On YouTube you can watch David Bowie's *Lazarus (official video)* which asks to be read as a blasphemous version of Christ's miracle. Bowie's Lazarus walks backwards into a wardrobe, an upstanding coffin.

Some Bowie fans said it was his last confession, an admission that he had sold his soul to dark forces, and that the video plays with occult symbolism, like his final album, *Dark Star*.

My own interest even in youth was jazz and not rock. I would like to see Toronto's young jazz singers and musicians, and visit the grave of Oscar Peterson.

But I see now how rock music altered the consciousness of all post-Sixties people; it created a filter in so many minds; minds indifferent or hostile to Christian revelation
.
I wish someone would explore this idea in a book. For rock music is an idol that tolerates no cultural opposition. Say what you like about Jesus, but don't dare knock the bands.

Mick Jagger like other rockers got his knighthood from the Queen.

J Haggerty said...

Watch again: *MPs are servants of the people*, Boris Johnson gives speech in North East. The Telegraph. 14 December 2019. YouTube.

It's pie in the sky - Lord Heseltine abandons Remain fight. 14 December 2019. Sky News. YouTube.

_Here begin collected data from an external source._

{"formula": "trigonal CaZrRuO6", "sg": "P-31c", "case": "at 300 K", "xc": "r2SCAN meta-GGA", "median MFP of heat-carrying phonons [nm]": 26, "median speed of heat-carrying phonons [km/s]": 2.9, "median phonon lifetime (heat-carrying modes) [ps]": 13}
{"formula": "orthorhombic YPS", "sg": "Pnma", "case": "at 600 K", "xc": "r2SCAN meta-GGA", "median MFP of heat-carrying phonons [nm]": 12, "median speed of heat-carrying phonons [km/s]": 3.0, "median phonon lifetime (heat-carrying modes) [ps]": 3.7}
{"formula": "triclinic LiVCl4", "sg": "P-1", "case": "at 300 K", "xc": "r2SCAN+U+rVV10", "median MFP of heat-carrying phonons [nm]": 10, "median speed of heat-carrying phonons [km/s]": 2.4, "median phonon lifetime (heat-carrying modes) [ps]": 3.6}
{"formula": "BaGaPO", "sg": "P3m1", "case": "at 300 K", "xc": "r2SCAN meta-GGA", "median MFP of heat-carrying phonons [nm]": 27, "median speed of heat-carrying phonons [km/s]": 2.3, "median phonon lifetime (heat-carrying modes) [ps]": 11}
{"formula": "rhombohedral PdPtF6", "sg": "R-3", "case": "at 600 K", "xc": "r2SCAN meta-GGA", "median MFP of heat-carrying phonons [nm]": 14, "median speed of heat-carrying phonons [km/s]": 2.7, "median phonon lifetime (heat-carrying modes) [ps]": 5.0}
{"formula": "tetragonal Cu2BeSiSe4", "sg": "I-42m", "case": "at 600 K", "xc": "r2SCAN meta-GGA", "median MFP of heat-carrying phonons [nm]": 48, "median speed of heat-carrying phonons [km/s]": 2.5, "median phonon lifetime (heat-carrying modes) [ps]": 17}
{"formula": "monoclinic Hf3NiPd3As4", "sg": "Pm", "case": "at 300 K", "xc": "r2SCAN meta-GGA", "median MFP of heat-carrying phonons [nm]": 39, "median speed of heat-carrying phonons [km/s]": 2.2, "median phonon lifetime (heat-carrying modes) [ps]": 16}
{"formula": "CrSiTe3", "sg": "R-3", "case": "at 600 K", "xc": "r2SCAN+rVV10", "median MFP of heat-carrying phonons [nm]": 50, "median speed of heat-carrying phonons [km/s]": 2.1, "median phonon lifetime (heat-carrying modes) [ps]": 21}
{"formula": "orthorhombic diniobium carbide (Nb2C)", "sg": "Pnma", "case": "at 300 K", "xc": "r2SCAN meta-GGA", "median MFP of heat-carrying phonons [nm]": 170, "median speed of heat-carrying phonons [km/s]": 2.5, "median phonon lifetime (heat-carrying modes) [ps]": 60}
{"formula": "tetragonal Cs2RbMn2F7", "sg": "I4/mmm", "case": "at 300 K", "xc": "r2SCAN+U", "median MFP of heat-carrying phonons [nm]": 11, "median speed of heat-carrying phonons [km/s]": 2.0, "median phonon lifetime (heat-carrying modes) [ps]": 5.7}
{"formula": "hexagonal BaCu(CO3)F2", "sg": "P6_3/m", "case": "at 300 K", "xc": "r2SCAN meta-GGA", "median MFP of heat-carrying phonons [nm]": 16, "median speed of heat-carrying phonons [km/s]": 2.4, "median phonon lifetime (heat-carrying modes) [ps]": 5.8}
{"formula": "triclinic Ba2Se3S", "sg": "P1", "case": "at 300 K", "xc": "r2SCAN+rVV10", "median MFP of heat-carrying phonons [nm]": 18, "median speed of heat-carrying phonons [km/s]": 1.7, "median phonon lifetime (heat-carrying modes) [ps]": 9.4}
{"formula": "delafossite YCuO2", "sg": "R-3m", "case": "at 300 K", "xc": "r2SCAN meta-GGA", "median MFP of heat-carrying phonons [nm]": 140, "median speed of heat-carrying phonons [km/s]": 3.3, "median phonon lifetime (heat-carrying modes) [ps]": 39}
{"formula": "tetragonal Ti3Pt4Bi2Sb2", "sg": "I-42m", "case": "at 600 K", "xc": "r2SCAN meta-GGA", "median MFP of heat-carrying phonons [nm]": 69, "median speed of heat-carrying phonons [km/s]": 1.9, "median phonon lifetime (heat-carrying modes) [ps]": 31}
{"formula": "SrGaAsO", "sg": "P63mc", "case": "at 300 K", "xc": "r2SCAN meta-GGA", "median MFP of heat-carrying phonons [nm]": 31, "median speed of heat-carrying phonons [km/s]": 2.2, "median phonon lifetime (heat-carrying modes) [ps]": 13}
{"formula": "orthorhombic vanadium pentoxide (V2O5)", "sg": "Pnma", "case": "at 300 K", "xc": "r2SCAN+rVV10", "median MFP of heat-carrying phonons [nm]": 8.9, "median speed of heat-carrying phonons [km/s]": 2.7, "median phonon lifetime (heat-carrying modes) [ps]": 3.6}
{"formula": "monoclinic BaCoN3", "sg": "C2/m", "case": "at 300 K", "xc": "r2SCAN meta-GGA", "median MFP of heat-carrying phonons [nm]": 19, "median speed of heat-carrying phonons [km/s]": 2.0, "median phonon lifetime (heat-carrying modes) [ps]": 8.1}
{"formula": "monoclinic Ca2RhTiO6", "sg": "P2_1/c", "case": "at 300 K", "xc": "r2SCAN meta-GGA", "median MFP of heat-carrying phonons [nm]": 37, "median speed of heat-carrying phonons [km/s]": 4.0, "median phonon lifetime (heat-carrying modes) [ps]": 7.2}
{"formula": "Ca2NBr", "sg": "R-3m", "case": "at 300 K", "xc": "r2SCAN meta-GGA", "median MFP of heat-carrying phonons [nm]": 14, "median speed of heat-carrying phonons [km/s]": 2.9, "median phonon lifetime (heat-carrying modes) [ps]": 5.9}
{"formula": "MgMnGe2O6", "sg": "C2/c", "case": "at 300 K", "xc": "r2SCAN+U", "median MFP of heat-carrying phonons [nm]": 66, "median speed of heat-carrying phonons [km/s]": 3.4, "median phonon lifetime (heat-carrying modes) [ps]": 15}
{"formula": "monoclinic Y2MnPdO6", "sg": "P2_1/c", "case": "at 600 K", "xc": "r2SCAN+U", "median MFP of heat-carrying phonons [nm]": 13, "median speed of heat-carrying phonons [km/s]": 3.1, "median phonon lifetime (heat-carrying modes) [ps]": 3.5}
{"formula": "monoclinic Mg2ZnS3", "sg": "Cc", "case": "at 300 K", "xc": "r2SCAN meta-GGA", "median MFP of heat-carrying phonons [nm]": 110, "median speed of heat-carrying phonons [km/s]": 3.1, "median phonon lifetime (heat-carrying modes) [ps]": 30}
{"formula": "LiCuO", "sg": "I4/mmm", "case": "at 300 K", "xc": "r2SCAN meta-GGA", "median MFP of heat-carrying phonons [nm]": 48, "median speed of heat-carrying phonons [km/s]": 2.6, "median phonon lifetime (heat-carrying modes) [ps]": 14}
{"formula": "cubic CsC10", "sg": "Im-3", "case": "at 600 K", "xc": "r2SCAN meta-GGA", "median MFP of heat-carrying phonons [nm]": 11, "median speed of heat-carrying phonons [km/s]": 1.4, "median phonon lifetime (heat-carrying modes) [ps]": 9.2}
{"formula": "orthorhombic YCrGeO5", "sg": "Pbam", "case": "at 600 K", "xc": "r2SCAN+U", "median MFP of heat-carrying phonons [nm]": 21, "median speed of heat-carrying phonons [km/s]": 3.7, "median phonon lifetime (heat-carrying modes) [ps]": 4.8}
{"formula": "half-Heusler ZrPdPb", "sg": "F-43m", "case": "at 600 K", "xc": "r2SCAN meta-GGA", "median MFP of heat-carrying phonons [nm]": 49, "median speed of heat-carrying phonons [km/s]": 2.1, "median phonon lifetime (heat-carrying modes) [ps]": 16}
{"formula": "ZrPN3", "sg": "C2/c", "case": "at 600 K", "xc": "r2SCAN meta-GGA", "median MFP of heat-carrying phonons [nm]": 17, "median speed of heat-carrying phonons [km/s]": 4.3, "median phonon lifetime (heat-carrying modes) [ps]": 3.8}
{"formula": "Tb2NiMnO6", "sg": "P21/c", "case": "at 300 K", "xc": "r2SCAN+U", "median MFP of heat-carrying phonons [nm]": 70, "median speed of heat-carrying phonons [km/s]": 3.1, "median phonon lifetime (heat-carrying modes) [ps]": 19}
{"formula": "Y3GaS6", "sg": "Cmc21", "case": "at 300 K", "xc": "r2SCAN meta-GGA", "median MFP of heat-carrying phonons [nm]": 52, "median speed of heat-carrying phonons [km/s]": 2.8, "median phonon lifetime (heat-carrying modes) [ps]": 16}
{"formula": "tetragonal Zr3Pt4Sb4", "sg": "I-42m", "case": "at 300 K", "xc": "r2SCAN meta-GGA", "median MFP of heat-carrying phonons [nm]": 100, "median speed of heat-carrying phonons [km/s]": 2.1, "median phonon lifetime (heat-carrying modes) [ps]": 34}
{"formula": "Cu2MnGeS4", "sg": "I-42m", "case": "at 600 K", "xc": "r2SCAN meta-GGA", "median MFP of heat-carrying phonons [nm]": 51, "median speed of heat-carrying phonons [km/s]": 2.5, "median phonon lifetime (heat-carrying modes) [ps]": 19}
{"formula": "monoclinic aluminum sulfide (Al2S3)", "sg": "Cc", "case": "at 300 K", "xc": "r2SCAN meta-GGA", "median MFP of heat-carrying phonons [nm]": 87, "median speed of heat-carrying phonons [km/s]": 3.1, "median phonon lifetime (heat-carrying modes) [ps]": 26}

UK working class voted for an idea of Britishness. 16 December 2019. CNBC TV International. YouTube.
The man being interviewed is Will Hutton, author, social thinker, and entrepreneur.

Thanks, Toronto Catholic Life for caring what happens in Blighty. You have a young, vibrant, self-supporting, and ravishingly beautiful country.

God bless the people of Canada.

J Haggerty said...

One last plug Barona, then I will shut up about Brexit, Boris and Britain.

Read *Boris: The New Blair* by Peter Hitchens. 12.14.19. First Things.

I would rather read Peter Hitchens than any other English newspaper columnist or blogger. There is no one like Hitchens left in Britain.

When I was young I loved Keith Waterhouse's twice-weekly column in The Daily Mirror. Waterhouse wrote brilliant novels, *There is a Happy Land* and *Billy Liar* but never gave up his day job in print journalism.
His memories of growing up in Sheffield, Yorkshire, where he was born in 1928, were worth their weight in gold bullion.

*The past is another country; they do things differently there.*

Barona said...

I am no fan of Johnson. I am aware that hi, not being a Catholic, does not understand the issues. I support Brexit to the degree that it is a reaction against the imperialistic, protectionist statist EU. The real question is after Brexit. The Europeans are aware that they are disunited. They are aware that Europe once used to be united. However, they have rejected the source of unity. As such, the EU is built in sand.

The problem is much, much bigger than the EU or Britain.

Barona said...

The new British Workers PArty would argue that all the misery in Britain has been achieved under the EU.